§ About this exercise: Only one stretch of the records below should be repeated. It starts with the line containing "surface energy per unit area: 2.65 J m⁻²" and goes on through the line containing "CaPt2GaSi [I4mm] was", exactly as written.

[Stored data]
LDA+SOC predicts that alpha-sodium monouranate (shear strain of +4.5% between the [100] and [010] directions) has a calculated band gap of 1.57 eV.
HSE06+D3(BJ) gives NbSiSe [P4/nmm] (+0.8% biaxial strain in the (001) plane) a calculated band gap of 0.00 eV.
PBEsol0 gives SnGeSc4Se8 [R3m] a calculated band gap of 2.09 eV.
TM gives Cr4Al11 [P-1] (+3.6% strain along the [100] axis, no transverse cell relaxation) a calculated band gap of 0.00 eV.
PBEsol gives Sn5SiC4 [Cm] (at 4 GPa) a calculated band gap of 0.00 eV.
rev-vdW-DF2 predicts that TiZr3S4Se4 [P3m1] (-0.5% uniaxial strain along [1-100]) (remark: doubtful: the gap is so narrow that the bands may be crossed or inverted) has a calculated band gap of 0.05 eV.
rVV10 predicts that ZrSnSSe3 [Cm] (+0.8% biaxial strain in the (100) plane) has a calculated band gap of 0.00 eV.
DD-r2SCANH predicts that SiSeO [P31] has a calculated band gap of 4.50 eV.
r2SCAN predicts that B20 RuGe [P213] has a calculated band gap of 0.18 eV. Experimentally, it has a band gap of 0.15 eV (B20 cubic, ceramic, electrical resistivity).
HSE06 gives Ga3Al2AsNP3 [C2221] (+1.5% equibiaxial strain in (001)) a calculated band gap of 1.84 eV.
PBEsol gives BaScSnF [P4/nmm] a calculated band gap of 0.34 eV.
HSE06 predicts that KNaCu2TeSe [P-3m1] has a calculated band gap of 0.86 eV.
LDA predicts that HfZrTa2NbC5 [Imm2] (+1.5% equibiaxial strain in (001)) has a calculated band gap of 0.00 eV.
PBEsol predicts that Co2AgCu [R-3m] (spins up-up-down-down) has a calculated band gap of 0.00 eV.
r2SCAN predicts that In5GaTe8 [I-4] has a calculated band gap of 0.00 eV.
PBEsol gives MgCdHg2Se4 [I-42m] ((110)-plane biaxial strain: +3%, cell clamped out of plane) a calculated band gap of 0.00 eV.
PBEsol gives Al7PBi2Sb4 [R3m] a calculated band gap of 0.00 eV.
PBEsol predicts that Fe3PtPdNi7 [Fmmm] has a calculated band gap of 0.00 eV.
LDA gives Li3TaSe4 [I-42m] a calculated band gap of 2.23 eV.
HSE06 gives Ag2CuPS4 [Fmm2] a calculated band gap of 2.09 eV.
HSE06+D3(BJ) predicts that Al2Ga2Se3Te3 [P2/m] has a calculated band gap of 0.00 eV.
HSE06 gives CuTa2O6 [P42/mnm] a calculated band gap of 2.91 eV. Measurements on CuTa2O6 (phase not stated) find a band gap of 2.4 eV (approximate).
HSE06 predicts that BaSb3 [P21/c] has a calculated band gap of 0.89 eV.
HSE06 gives Li2MgI4 [Cmmm] a calculated band gap of 4.40 eV.
vdW-DF2 predicts that Zr3S4Te2 [P3m1] has a calculated band gap of 0.00 eV.
HSE06 gives Ga3Al2P2Sb3 [I-4m2] a calculated band gap of 0.91 eV.
r2SCAN gives CuNi4Al5 [P3m1] (at 2 GPa) a calculated band gap of 0.00 eV.
r2SCAN+rVV10 predicts that K4Ta3NbO12 [Im-3m] (+1% equibiaxial strain in (111)) has a calculated band gap of 2.32 eV.
WC gives Al3B3N3SbP2 [P31m] (+1.5% equibiaxial strain in (0001)) a calculated band gap of 0.48 eV.
LDA predicts that ZrPdNiAl [P-6m2] has a calculated band gap of 0.00 eV.
GLLB-SC gives MgCdSeTe [R3m] (+1% biaxial strain in the (10-10) plane) a calculated band gap of 2.07 eV.
HSE06 predicts that La4Ge2SSe [Imma] (Imma order with 46% unlike pairs) has a calculated band gap of 0.00 eV.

V2Mo2O11 [C2/m]
functional: r2SCAN
ΔEf: -2.23 eV atom⁻¹

MgPd2Pt5 [I4/mmm]
functional: r2SCAN
total magnetic moment per atom: 0.00 Bohr magnetons per atom

L21 HfMnRh2
functional: r2SCAN
ΔEf: -0.84 eV atom⁻¹

double perovskite tricalcium tellurate, (010) surface
functional: r2SCAN
surface energy per unit area: 1.36 J m⁻²

Zr5O2 [C2/c], (510) surface
functional: r2SCAN
surface energy per unit area: 1.74 J m⁻²

La3GaO6 [Cmc21]
functional: HSE06
total magnetic moment per atom: 0.00 Bohr magnetons per atom

scandium(III) molybdate [R-3c], (01-12) surface
functional: r2SCAN
remark: may be polar
surface energy per unit area: 1.39 J m⁻²

Sn3Sb2SeI4 [R3m]
functional: r2SCAN+rVV10
volume per atom: 36.3 Å³ per atom

CaPbLaOF5 [P3m1]
functional: PBE0
computed minimum vertical gap between the valence and conduction bands: 6.32 eV
volumetric mass density: 5.84 g cm⁻³
formation energy with respect to competing phases: 66 meV per atom

MgTi2B6 [C2/m], (001) surface, slab: large
functional: the study of adsorption in BEEF-vdW (on RPBE's structures)
BEEF-vdW ensemble uncertainty in the Cl adsorption energy: 0.14 eV
BEEF-vdW ensemble standard deviation of the OH adsorption energy: 0.20 eV
BEEF-vdW ensemble spread of the difference between the Cl* and OH* binding energies: 0.12 eV

Zr4BN [C2/m]
functional: r2SCAN
ΔEf: -0.88 eV atom⁻¹

InGa4N5 [P3m1]
functional: r2SCAN
volumetric mass density: 6.33 g cm⁻³
formation energy with respect to competing phases: 55 meV per atom
cohesive energy of the solid: 4.26 eV atom⁻¹

Zr2Mo3C5 [P63/mmc], (10-13) surface
functional: r2SCAN
surface energy per unit area: 2.65 J m⁻²

RbRhSnO4 [P21/m]
functional: r2SCAN
total magnetic moment per atom: 0.00 Bohr magnetons per atom

epsilon-iron monosilicide [P213], (221) surface
functional: r2SCAN
surface energy per unit area: 2.22 J m⁻²

B2 RhIn
functional: r2SCAN
total magnetic moment per atom: 0.00 Bohr magnetons per atom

Calculated properties

CaPt2GaSi [I4mm] was studied in PBEsol (remark: without LO-TO splitting), where its maximum zone-center phonon frequency (no LO-TO splitting) equals 382 cm^-1.
Within r²SCAN, CN [Pnnm] (+1% biaxial strain in the (010) plane, other dimensions held) is found to have a mean nearest-neighbour (NN) spacing of 1.439 Å, a minimum first-shell coordination distance d_min of N of 1.439 Å and a distance from nitrogen to the furthest atom in its first coordination sphere of 1.489 Å.
Mg3Ir2RhAl3 [P-62m] was studied in PBEsol, where its intrinsic resistivity at 300 K equals 16.4 μΩ-cm.
Within AM05, Cd3HgS3Se [Pm] is found to have a mean atomic volume of 26.1 Å³/atom.
Cu2PbTe3 [Imm2] was studied in r²SCAN, where its crystallographic density D_x equals 6.663 g/cm³, its mean nearest-neighbour (NN) spacing equals 2.627 Å, its length of lattice vector a equals 4.358 Å, its b lattice parameter equals 13.28 Å, its lattice parameter c equals 6.175 Å and its mean distance d_avg of the 4 nearest atoms from the Pb site equals 2.971 Å.
Within HSE06+BSE, Ga2AlN3 [I-4m2] ((110)-plane biaxial strain: -2.25%) is found to have an index of refraction at 589 nm (excitons included) of 2.340.
Within r²SCAN, perovskite LaLuO3 ((001)-plane biaxial strain: +2%) is found to have a low-frequency dielectric constant of 32.7. Measurements on unstrained LaLuO3 (perovskite, Pnma) find a static permittivity of 22 (single crystal).
Within r²SCAN, NbMo7 [I4/mmm] is found to have a density of states within about 0.2 eV of the Fermi energy of 0.528 states/eV per atom.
rVV10 run on SiCl2F3I [Cmce], at 0.5 GPa finished: electron effective mass m* = 1.29 m0
WC run on SrPdBi2O6 [R3] finished: electron effective mass m* = 1.16 m0
DFT (r2SCAN) run on Mg2SiS4 [P-3m1], uniaxial [11-20] strain of +2% finished: electron effective mass m* = 0.34 m0
WC run on GaAlPAs [P3m1], (0001) biaxial strain, ε = +1.5% finished: electron effective mass m* = 0.09 m0
DFT (r2SCAN) run on Cs2InSb [P21/m], +0.5% uniaxial strain along [010] (remark: doubtful) finished: electron effective mass m* = 1.03 m0
hybrid DFT (HSE06) run on KAsH4 [C2] finished: electron effective mass m* = 0.55 m0
DFT-PBEsol run on K2LiAgPbO4 [Cm], on the lattice of K2NaLiPbO4 (remark: doubtful: the gap is so narrow that the bands may be inverted) finished: electron effective mass m* = 0.35 m0
DFT (r2SCAN) run on GaScB2N4 [I-4m2] finished: electron effective mass m* = 0.34 m0
rVV10 run on C4Cl3CoO4Si [R3], ε = +1.5% along [11-20], all other strain components zero finished: electron effective mass m* = 3.74 m0
DFT (LDA) run on ordered GaSe0.5S0.5 [R3m] (remark: doubtful) finished: electron effective mass m* = 0.34 m0
vdW-DF-C09 run on Sn3PtS7Te [R3m] (remark: doubtful) finished: electron effective mass m* = 0.72 m0
DFT-PBEsol run on Al6PAs2Sb3 [Cm] (remark: doubtful: it relaxed to a cell whose proportions differ from the given one's by over 8%) finished: electron effective mass m* = 0.13 m0
DFT (r2SCAN) run on aluminum scandium indium nitride AlSc6InN8 [C2/m] finished: electron effective mass m* = 0.34 m0
r2SCAN+D3(BJ) run on In4Ga2Se5S [P3m1], +1.2% uniaxial strain along [1-100] finished: electron effective mass m* = 0.13 m0
DFT-PBEsol run on NaBrF6 [R-3m] (remark: doubtful) finished: electron effective mass m* = 2.74 m0
rev-vdW-DF2 run on C2H6Cl5SeTa [Cmc21] (remark: doubtful) finished: electron effective mass m* = 5.15 m0
DFT (r2SCAN) run on BaLiSeF [P4/nmm] finished: electron effective mass m* = 0.62 m0
DFT (r2SCAN) run on BaTeCl6 [C2] finished: electron effective mass m* = 0.71 m0
DFT (r2SCAN) run on lithium titanium niobium oxide Li2Ti7Nb6O30 [P3], uniaxial [1-100] strain of -4.5% (remark: doubtful) finished: electron effective mass m* = 3.16 m0
v2-sregTM run on InAlB2As4 [I-42m] finished: electron effective mass m* = 0.23 m0
DFT (LDA) run on Cs2CdGeO4 [I-4] finished: electron effective mass m* = 0.35 m0
DFT-PBEsol run on Rb2K2CdP2 [R-3m] finished: electron effective mass m* = 0.26 m0
DFT (r2SCAN) run on rubidium rhodium sulfide RbRhS2 [R3m] finished: electron effective mass m* = 0.46 m0
SG4 run on Be2Zn5S5Se2 [R3m] finished: electron effective mass m* = 0.18 m0
DFT-PBEsol run on Mg2GeSiO6 [Cc] finished: electron effective mass m* = 0.41 m0
SG4 run on C6H7NTe3 [P21/m] finished: electron effective mass m* = 2.13 m0
DFT (r2SCAN) run on potassium lutetium iron chloride KLuFeCl6 [P312] (remark: doubtful) finished: electron effective mass m* = 7.01 m0
hybrid DFT (HSE06) run on ordered Mg0.75Zn0.25O [Cmmm], cell parameters taken from Mg3MnO4 finished: electron effective mass m* = 0.32 m0
rSCAN run on CaGeCl4 [C2/m], cell parameters taken from CaSnCl4 (remark: doubtful) finished: electron effective mass m* = 0.84 m0
DFT (r2SCAN) run on CsGeTaS5 [P-1] (remark: doubtful) finished: electron effective mass m* = 0.53 m0
HSE06+D3(BJ) run on C6H5I2N [P212121], (010) biaxial strain, ε = +2% (remark: doubtful) finished: electron effective mass m* = 1.90 m0
r2SCAN+D3(BJ) run on Mg3Y2LuN3O3 [C2/m] finished: electron effective mass m* = 0.28 m0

When As1 Ga1 P1 Tl1 (space group Pmm2) (+2% strain along [001], no Poisson relaxation) is calculated with DFT-PBEsol, the mean distance to the nearest neighbour is 2.482 Å, the shortest distance from Ga to its first shell of neighbours is 2.419 Å and the longest distance from Ga to its first shell of neighbours is 2.483 Å.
Simulation summary

Task: estimate the vdW-DF-C09 result for LiSr2AgO4 (P4/mmm).
Answer: B_0 96 GPa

Simulation summary

| Formula | System | Theory | Hirshfeld charge q(Ba) [e] | Hirshfeld charge q(O) [e] | Integrated spin density on the Ba atom (Hirshfeld partitioning) | Integrated spin density on the O atom (Hirshfeld partitioning) |
|---|---|---|---|---|---|---|
| gaseous BaO⁺ | doublet, cation of: barium monoxide | ωB97X-D3(BJ) | 1.38 | -0.38 | 0.14 | 0.86 |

{"formula": "As3 In6 P1 Sb2", "sg": "P1, triclinic", "xc": "HSE06", "calculated bandgap energy [eV]": 0.57}
{"formula": "LiSr2(SO4)2(OH)", "sg": "P31", "xc": "PBEsol", "formation enthalpy [eV/atom]": -2.14}
{"formula": "In1 Pd1 Sn1", "sg": "Cmce, orthorhombic", "xc": "RPBE", "RPBE-calculated carbon adsorption energy ΔE_C* [eV]": 4.01, "ΔE_CH3* (RPBE) [eV]": 0.81, "RPBE-calculated ΔE_ads(C) − ΔE_ads(CH3) [eV]": 3.21}
{"formula": "O48 Pd1 Si16 Ti7", "sg": "P2, monoclinic", "xc": "r2SCANh", "calculated bandgap energy [eV]": 2.64}
{"formula": "Ho3Pt2", "sg": "C2/m", "xc": "r2SCAN", "compression modulus [GPa]": 73}
{"formula": "O1 Si1 Sr3", "sg": "Pnma, orthorhombic", "xc": "HSE06", "calculated bandgap energy [eV]": 0.69, "lab value": "band gap 0.84 eV (powder, diffuse reflectance)"}
{"formula": "zinc silicon phosphide", "sg": "Pna2_1, orthorhombic", "case": "(320) face", "xc": "r2SCAN", "remark": "may be polar", "specific surface energy [J m-2]": 0.93}
{"formula": "K2 O8 P2 V1", "sg": "P2_12_12_1, orthorhombic", "xc": "r2SCAN+U", "remark": "the magnetic order is undecided", "magnetic moment [μ_B/atom]": 0.08}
First-principles data

| compound | space group | system | theory | remark | electron effective mass [electron masses] |
|---|---|---|---|---|---|
| CdI2 | - | sheet | r²SCAN | - | 0.48 |
| ordered Ga0.5Al0.5N | P3m1 | (11-20) biaxial strain, ε = +0.75% | LDA | - | 0.24 |
| zinc tin trioxide | R3c | (0001) biaxial strain, ε = +2% | LDA | - | 0.15 |
| marcasite-type ruthenium diarsenide | Pnnm | under uniaxial strain of +1.5% in the [010] direction | PBE | - | 0.75 |
| ordered PbZr0.5Ti0.5O3 | I4mm | (001) biaxial strain, ε = -2% | SCAN | doubtful | 0.94 |
| In2S2Te | I4_1md | - | TPSS | - | 0.25 |
| Sr3Zr2TiO9 | Cmmm | - | AM05 | - | 0.65 |
| Mn2PCl | R-3m | - | PBE+U | doubtful | 1.21 |
| SnPtS2Se2 | - | ultrathin sheet, +2% in-plane uniaxial strain perpendicular to the shortest lattice vector, other dimensions fixed | rev-vdW-DF2 | - | 0.50 |
| ordered NaTa0.5Nb0.5Se3 | R3 | - | PBE | - | 0.47 |
| CaAl2HfO6 | R32 | - | PBEsol | - | 0.72 |
| Na2InCrO4 | C2/m | - | PBE | - | 0.38 |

§ Written reply:
surface energy per unit area: 2.65 J m⁻²

RbRhSnO4 [P21/m]
functional: r2SCAN
total magnetic moment per atom: 0.00 Bohr magnetons per atom

epsilon-iron monosilicide [P213], (221) surface
functional: r2SCAN
surface energy per unit area: 2.22 J m⁻²

B2 RhIn
functional: r2SCAN
total magnetic moment per atom: 0.00 Bohr magnetons per atom

Calculated properties

CaPt2GaSi [I4mm] was studied in PBEsol (remark: without LO-TO splitting), where its maximum zone-center phonon frequency (no LO-TO splitting) equals 382 cm^-1.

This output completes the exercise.